Limiting the degree of concurrency for our server

In addition to synchronization, another aspect of concurrency we have to worry
about is overloading of the server. Imagine exposing a server to the internet –
without any safeguards it would be fairly easy to bring it down with a denial of
service (DoS) attack. That could happend even unintentionally, if we didn’t
provision the proper computing power behind the service. In these cases failure
is unavoidable but should be graceful.

It’s very easy to do these things in Go, and there are many strategies. One of
the simplest is rate limiting, which can mean either restricting the number
of simultaneous connections, or restricting the number of connections per unit
of time. For the former, we can add some middleware
(full code here):

// limitNumClients is HTTP handling middleware that ensures no more than
// maxClients requests are passed concurrently to the given handler f.
func limitNumClients(f http.HandlerFunc, maxClients int) http.HandlerFunc {
  // Counting semaphore using a buffered channel
  sema := make(chan struct{}, maxClients)

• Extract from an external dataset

Simulation summary

According to DFT-HSE06, Ac2GeBr2 (space group R-3m) has a calculated minimum direct band gap of 0.96 eV, a bandgap calculated with spin–orbit coupling (SOC) of 0.86 eV and a calculated lowest direct energy gap with spin–orbit effects of 0.90 eV. According to DFT-HSE06, Cs6Bi4O9 (space group P-1) has a calculated minimum direct band gap of 3.50 eV, a bandgap calculated with spin–orbit coupling (SOC) of 3.41 eV and a calculated lowest direct energy gap with spin–orbit effects of 3.42 eV. At the DFT-HSE06 level, Cs2AgNbO4 (space group I-4) shows a calculated minimum direct band gap of 4.72 eV and a bandgap calculated with spin–orbit coupling (SOC) of 3.94 eV. At the DFT-HSE06 level, Y211 (space group Pnma) shows a calculated minimum direct band gap of 3.78 eV. At the DFT-HSE06 level, spinel MnFe2O4 (space group Fd-3m) shows a calculated minimum direct band gap of 1.63 eV. At the DFT-HSE06 level, GdIrCl6 (space group C2) shows a calculated minimum direct band gap of 3.66 eV and a bandgap calculated with spin–orbit coupling (SOC) of 3.44 eV. At the DFT-HSE06 level, Cs2RbLuF6 (space group Fm-3m) shows a calculated minimum direct band gap of 8.13 eV, a bandgap calculated with spin–orbit coupling (SOC) of 7.90 eV and a calculated lowest direct energy gap with spin–orbit effects of 7.92 eV. According to DFT-HSE06, C8H15F3N4O4 (space group P21) has a calculated minimum direct band gap of 6.58 eV and a bandgap calculated with spin–orbit coupling (SOC) of 6.57 eV. According to DFT-HSE06, CoPdF6 (space group R-3) has a calculated minimum direct band gap of 2.30 eV. At the DFT-HSE06 level, Sr2VS4 (space group Pnn2) shows a calculated minimum direct band gap of 1.77 eV. According to DFT-r2SCAN, RaPtH6 (space group R-3m) has a calculated minimum direct band gap of 3.67 eV and a bandgap calculated with spin–orbit coupling (SOC) of 3.43 eV. According to DFT-r2SCAN, AuTaS3 (space group Pnma) has a calculated minimum direct band gap of 0.46 eV and a bandgap calculated with spin–orbit coupling (SOC) of 0.43 eV. At the DFT-HSE06 level, Rb6MnCl8 (space group Fm-3m) shows a calculated minimum direct band gap of 4.91 eV. At the DFT-HSE06 level, Cu2CdSnTeSe3 (space group Cm) shows a calculated minimum direct band gap of 0.60 eV, a bandgap calculated with spin–orbit coupling (SOC) of 0.50 eV and a calculated lowest direct energy gap with spin–orbit effects of 0.50 eV. According to DFT-HSE06, RhSbS3 (space group P21/m) has a calculated minimum direct band gap of 1.08 eV, a bandgap calculated with spin–orbit coupling (SOC) of 0.64 eV and a calculated lowest direct energy gap with spin–orbit effects of 1.07 eV. According to DFT-HSE06, Tl3Bi2CrSe6 (space group C2/m) has a calculated minimum direct band gap of 1.20 eV and a bandgap calculated with spin–orbit coupling (SOC) of 0.55 eV. At the DFT-HSE06 level, Ba5Ru3O12 (space group Pnma) shows a calculated minimum direct band gap of 1.83 eV. At the DFT-HSE06 level, CuScSnTe3 (space group Pnma) shows a calculated minimum direct band gap of 1.34 eV, a bandgap calculated with spin–orbit coupling (SOC) of 0.62 eV and a calculated lowest direct energy gap with spin–orbit effects of 1.12 eV. At the DFT-HSE06 level, Ba4GeN4 (space group P-1) shows a calculated minimum direct band gap of 2.12 eV and a bandgap calculated with spin–orbit coupling (SOC) of 2.11 eV. At the r2SCAN+rVV10 level, Na3InBr4 (space group P2/c) shows a calculated minimum direct band gap of 3.47 eV. At the DFT-HSE06 level, ammonium hexachloropalladate (space group Fm-3m) shows a calculated minimum direct band gap of 2.15 eV and a bandgap calculated with spin–orbit coupling (SOC) of 2.11 eV. According to r2SCAN+rVV10, C8H12Cd2O11 (space group P-1) has a calculated minimum direct band gap of 4.89 eV. According to DFT-HSE06, Cs2Tl3AgF12 (space group R-3m) has a calculated minimum direct band gap of 2.52 eV, a bandgap calculated with spin–orbit coupling (SOC) of 2.39 eV and a calculated lowest direct energy gap with spin–orbit effects of 2.39 eV. According to DFT-HSE06, CrBr2F2 (space group Cmmm) has a calculated minimum direct band gap of 1.07 eV. According to DFT-r2SCAN, TiSb(PO4)3 (space group R3c) has a calculated minimum direct band gap of 3.37 eV and a bandgap calculated with spin–orbit coupling (SOC) of 3.37 eV. At the DFT-HSE06 level, C6H6MnO6S (space group Pnma) shows a calculated minimum direct band gap of 3.03 eV. At the DFT-HSE06 level, C2H18MgN2O12S2 (space group P-1) shows a calculated minimum direct band gap of 7.64 eV and a bandgap calculated with spin–orbit coupling (SOC) of 7.54 eV. At the r2SCAN+rVV10 level, C4H8AsOPS2 (space group P-1) shows a calculated minimum direct band gap of 3.41 eV. At the DFT-HSE06 level, TcOF4 (space group P63/m) shows a calculated minimum direct band gap of 3.45 eV. According to DFT-HSE06, AgNb2F11 (space group Ibam) has a calculated minimum direct band gap of 4.17 eV, a bandgap calculated with spin–orbit coupling (SOC) of 3.97 eV and a calculated lowest direct energy gap with spin–orbit effects of 4.02 eV. At the DFT-HSE06 level, Tl2PbZrS4 (space group C2/c) shows a calculated minimum direct band gap of 2.29 eV, a bandgap calculated with spin–orbit coupling (SOC) of 1.19 eV and a calculated lowest direct energy gap with spin–orbit effects of 2.18 eV. At the DFT-HSE06 level, Pb4La2O7 (space group P-1) shows a calculated minimum direct band gap of 3.18 eV, a bandgap calculated with spin–orbit coupling (SOC) of 3.05 eV and a calculated lowest direct energy gap with spin–orbit effects of 3.07 eV.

  return func(w http.ResponseWriter, req *http.Request) {
    sema <- struct{}{}
    defer func() { <-sema }()
    f(w, req)
  }
}

And wrap a handler using it:

// Limit to max 10 connections for this handler.
http.HandleFunc("/inc", limitNumClients(store.inc, 10))

This ensures that no more than 10 simultaneous clients will be allowed to invoke
the inc handler. It should be simple to extend this approach to share a
single limiting channel between multiple handlers. Or we could use a more
heavy-handed solution and limit the number of simulatenous connections at the
listener level, using something like netutil.LimitListener.

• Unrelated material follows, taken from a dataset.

DFT results

* NbTaN2 (Cm), uniaxial strain ∥ [001]: -1.2%: DFT (PBEsol) average DOS within approximately ±0.4 eV of the Fermi level 0.133 states/eV per atom, strain energy E_s 2.243 meV/atom, uniaxial stress (+ tensile, − compressive) -5.237 GPa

An alternative approach to rate limiting is time-based. Instead of saying “no
more than 10 requests at a time”, we can say “no more than one request in a 50
millisecond period”. Go provides the convenient time.Tick channel that makes
it easy to implement, as this Go example demonstrates. Adjusting this approach
to our sample server is left as an exercise to the reader.

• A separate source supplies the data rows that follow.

DFT results

- tetragonal La1 Pd6 Sc1 (space group P4/mmm), neutral La vacancy, 32-atom cell: r²SCAN+SOC density of states within about 0.4 eV of the Fermi level 0.598 states/eV per atom
- trigonal Ag4 Ge2 Sc3 (space group P31m), neutral Ag vacancy (12-fold site), 27-atom cell: r2SCAN density of states within about 0.4 eV of the Fermi level 0.496 states/eV per atom
- hexagonal Ga1 In1 N2 Sc4 (space group P-6m2), S at the N position, 1 in 8: r²SCAN+SOC density of states within about 0.4 eV of the Fermi level 0.449 states/eV per atom
- Ti2GaN MAX phase, Nb at the Ga position, 1 in 8: r2SCAN density of states within about 0.4 eV of the Fermi level 0.470 states/eV per atom
- hexagonal Fe1 Hf3 Sn2 Zr3 (space group P-62m): PBEsol density of states within about 0.4 eV of the Fermi level 0.942 states/eV per atom, energy of mixing from Zr6FeSn2 and Hf6FeSn2 in the P-62m structure 31.04 meV/atom
- tetragonal C4 Nb4 Ti1 (space group I4/m): HISS density of states within about 0.4 eV of the Fermi level 0.261 states/eV per atom
- NbIrNiZn (space group I-4m2), Al substituting for Ni, 1 in 8: HSE12 density of states within about 0.4 eV of the Fermi level 0.354 states/eV per atom
- hexagonal Laves phase Be2W: revTPSS density of states within about 0.4 eV of the Fermi level 0.246 states/eV per atom
- monoclinic As5 Ga1 In6 N2 (space group Cm), Cd at the In position (site 2 of 6), 1 in 18: r2SCAN density of states within about 0.4 eV of the Fermi level 0.130 states/eV per atom
- Ca2Pt3CuAs4 (space group C222), Si substituting for As (site 2 of 3), 1 in 12: HSE06 density of states within about 0.4 eV of the Fermi level 0.274 states/eV per atom
- monoclinic Ca3 Ni7 Zn2 (space group C2/m), Cu at the Zn position, 1 in 6: PBEsol density of states within about 0.4 eV of the Fermi level 0.772 states/eV per atom
- triclinic Ca4 Cu1 (space group P-1): rev-vdW-DF2 density of states within about 0.4 eV of the Fermi level 0.945 states/eV per atom
- triclinic Ge2 Sb1 Se3 Y6 (space group P-1), neutral Sb on the Se site (site 1 of 2), 36-atom cell: r2SCAN density of states within about 0.4 eV of the Fermi level 0.165 states/eV per atom
- ZrNi2Ge3 (space group I4/mmm): LDA density of states within about 0.4 eV of the Fermi level 0.419 states/eV per atom
- tetragonal Au4 Ta1 (space group I4/mmm), Ti at the Ta position, 1 in 5: HSE06 density of states within about 0.4 eV of the Fermi level 0.383 states/eV per atom
- cubic Laves phase TaCr2: MS2 density of states within about 0.4 eV of the Fermi level 0.942 states/eV per atom
- 211 MAX phase Nb2AlC: r2SCAN density of states within about 0.4 eV of the Fermi level 0.350 states/eV per atom
- orthorhombic As2 B1 In2 P1 (space group Imm2): HSE06 density of states within about 0.4 eV of the Fermi level 0.018 states/eV per atom
- monoclinic Ge1 Pd4 Si3 (space group Pm): TM density of states within about 0.4 eV of the Fermi level 0.286 states/eV per atom
- hexagonal Pt2 Sn3 (space group P6_3/mmc), Sc at the Pt position, 25% Sc: r2SCAN density of states within about 0.4 eV of the Fermi level 0.362 states/eV per atom
- tetragonal Ag2 Ba1 In1 Se4 (space group I-42m): mBEEF (remark: doubtful: the average over energy may be far from the value at the Fermi level itself, and can even change the other way) density of states within about 0.4 eV of the Fermi level 0.260 states/eV per atom
- cubic Ir1 Mn1 Nb1 Ru1 (space group F-43m), neutral Nb on the Ru site, 32-atom cell: r2SCAN density of states within about 0.4 eV of the Fermi level 0.338 states/eV per atom, spin polarisation near the Fermi level 43.66 %, net spin moment of the cell 36.29 μB, largest spin moment on one atom 4.021 μB
- monoclinic Ba2 Ca1 In2 Sb4 (space group C2/m): MS1 (remark: doubtful) density of states within about 0.4 eV of the Fermi level 0.240 states/eV per atom
- orthorhombic Co1 Pt1 Ti1 W1 (space group Pmmm), neutral Pt vacancy, 32-atom cell: LDA density of states within about 0.4 eV of the Fermi level 0.995 states/eV per atom
- Sc3PdO (space group Cmcm), neutral Sc vacancy (15-fold site), 30-atom cell: r2SCAN density of states within about 0.4 eV of the Fermi level 0.746 states/eV per atom
- trigonal Pt2 Si1 (space group P31m), Al at the Pt position (11-fold site), 1 in 18: rev-vdW-DF2 density of states within about 0.4 eV of the Fermi level 0.195 states/eV per atom
- tetragonal Co2 Si2 Zr1 (space group I4/mmm), Mo at the Co position, 1 in 10: BLYP density of states within about 0.4 eV of the Fermi level 0.660 states/eV per atom
- orthorhombic Al6 Co1 Rh3 Ru2 (space group Fmmm), Fe at the Al position (next to 4 Rh and 4 Ru), 1 in 12: PBEsol density of states within about 0.4 eV of the Fermi level 0.342 states/eV per atom, spin polarisation near the Fermi level 11.10 %, net spin moment of the cell 3.487 μB, largest spin moment on one atom 2.901 μB
- orthorhombic Mo4 Nb3 Ti1 (space group Pmmm): LDA density of states within about 0.4 eV of the Fermi level 0.982 states/eV per atom
- trigonal C2 Ge3 Si7 (space group P3m1), neutral C self-interstitial, 36-atom cell: PBEsol (remark: doubtful: the cells may differ in a second way, such as a distortion that only some of them made, so their differences needn't come from the stated change) density of states within about 0.4 eV of the Fermi level 0.159 states/eV per atom
- Sr3CaAl8 (space group P3m1), neutral N interstitial, 36-atom cell: HSE06 density of states within about 0.4 eV of the Fermi level 0.386 states/eV per atom
- trigonal Bi3 Ca9 N2 (space group P-3m1), neutral Ca vacancy (13-fold site), 28-atom cell: PBEsol density of states within about 0.4 eV of the Fermi level 0.178 states/eV per atom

Appendix: where net.http goes concurrent

This is a brief technical appendix, for folks interested following through the
code of Go’s net/http package to see where the concurrency is actually
implemented.

The relevant source code for the serving part of net/http is in
https://golang.org/src/net/http/server.go

ListenAndServe invokes Serve, which calls Accept in a loop.
Accept is similar to the socket accept syscall, creating a new
connection whenever a new client is accepted; the connection is then used for
interacting with the client. This connection is type conn in the
server.go file, a private type with server state for each client connection.
Its serve method actually serves a connection, pretty much as you would
expect; it reads some data from the client and invokes the user-suppied handler
depending on the path.

http.Server.Serve calls conn.serve as:

go c.serve(ctx)

Wherein lies the concurrency. From this point on, a separate goroutine handles
this connection. This is why multiple goroutines could be executing
user-specified handlers (including a single handler) at any given time.